SUPPLIED PASSAGE:
● ● ● ● ●
Identify the conic defined by each polar equation. Also give the position of the directrix. \(r=\frac{6}{8+2 \sin \theta}\)

Short Answer

Expert verified
The conic is a hyperbola with the directrix at \( d = 3 \).

Step by step solution

01

- Identify the standard form of the polar equation

Recall that the standard form of a polar equation of a conic section is given by: \( r = \frac{ed}{1 + e \sin \theta} \) or \( r = \frac{ed}{1 + e \cos \theta} \).
02

- Compare given equation to standard form

Compare the given equation \( r = \frac{6}{8+2 \sin \theta} \) to the standard form \( r = \frac{ed}{1 + e \sin \theta} \). Notice that it can be rewritten as \( r = \frac{6}{8 + 2 \sin \theta} \).
03

- Extract the values of e and d

The standard form of the equation \( r = \frac{ed}{1 + e \sin \theta} \) suggests that: \(ed = 6\) and \(1 + e \sin \theta = 8 + 2 \sin \theta\).
04

- Solve for eccentricity e

To find e, recognize that the term involving \(\sin \theta\) in the denominator fits the standard form when comparing coefficients: \(1 + e \sin \theta = 8 + 2 \sin \theta\) gives \( e = 2 \).
05

- Solve for the directrix d

Using \(e = 2\), substitute back into the equation \( ed = 6 \):\( 2d = 6 \Rightarrow d = 3\).
● ● ● ● ●
Using the polar equation exercise, answer these questions.
(a) Besides identifying the conic, what does the exercise ask to be given?
(b) Which two forms does step 01 give as the standard form of the polar equation of a conic section?
(c) Which quantity does the heading of step 04 say to solve for?

RECORD SET:
● ● ● ● ●
Calculated properties

Within r2SCAN meta-GGA, Hf6CuIn2 (P-62m) is found to have a states at the Fermi level per eV per atom of its element (Hf 5d) of 0.88, a states at the Fermi level per eV per atom of its element (Cu 3d) of 0.14, a states at the Fermi level per eV per atom of its element (In 5s) of 0.015 and a states at the Fermi level per eV per atom of its element (In 5p) of 0.18. Mo3Al8 intermetallic (C2/m, No. 12) was studied in r2SCAN meta-GGA, where its states at the Fermi level per eV per atom of its element (Mo 4d) equals 0.068 and its states at the Fermi level per eV per atom of its element (Al 3p) equals 0.017. Au2BiTe (R-3m) was studied in r²SCAN+rVV10, where its states at the Fermi level per eV per atom of its element (Au 5d) equals 0.14, its states at the Fermi level per eV per atom of its element (Bi 6s) equals 0.031, its states at the Fermi level per eV per atom of its element (Bi 6p) equals 0.61, its states at the Fermi level per eV per atom of its element (Te 5s) equals 0.021 and its states at the Fermi level per eV per atom of its element (Te 5p) equals 0.73. Within r2SCAN meta-GGA, LaSc2Cu9 intermetallic (P6_3/mmc, No. 194) is found to have a states at the Fermi level per eV per atom of its element (La 5d) of 1.29, a states at the Fermi level per eV per atom of its element (La 4f) of 0.11, a states at the Fermi level per eV per atom of its element (Sc 3d) of 1.17 and a states at the Fermi level per eV per atom of its element (Cu 3d) of 0.19.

DFT results

BaB2O3F2 (P31m, #157) / HSE06 / theoretical minimum vertical gap between the valence and conduction bands: 9.02 eV
PbRbBr3 (P-1, #2) / HSE06 / theoretical minimum vertical gap between the valence and conduction bands: 4.24 eV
● ● ● ● ●
ANSWER:
(a) It asks for the position of the directrix.
(b) The two forms are \( r = \frac{ed}{1 + e \sin \theta} \) and \( r = \frac{ed}{1 + e \cos \theta} \).
(c) The heading says to solve for eccentricity e.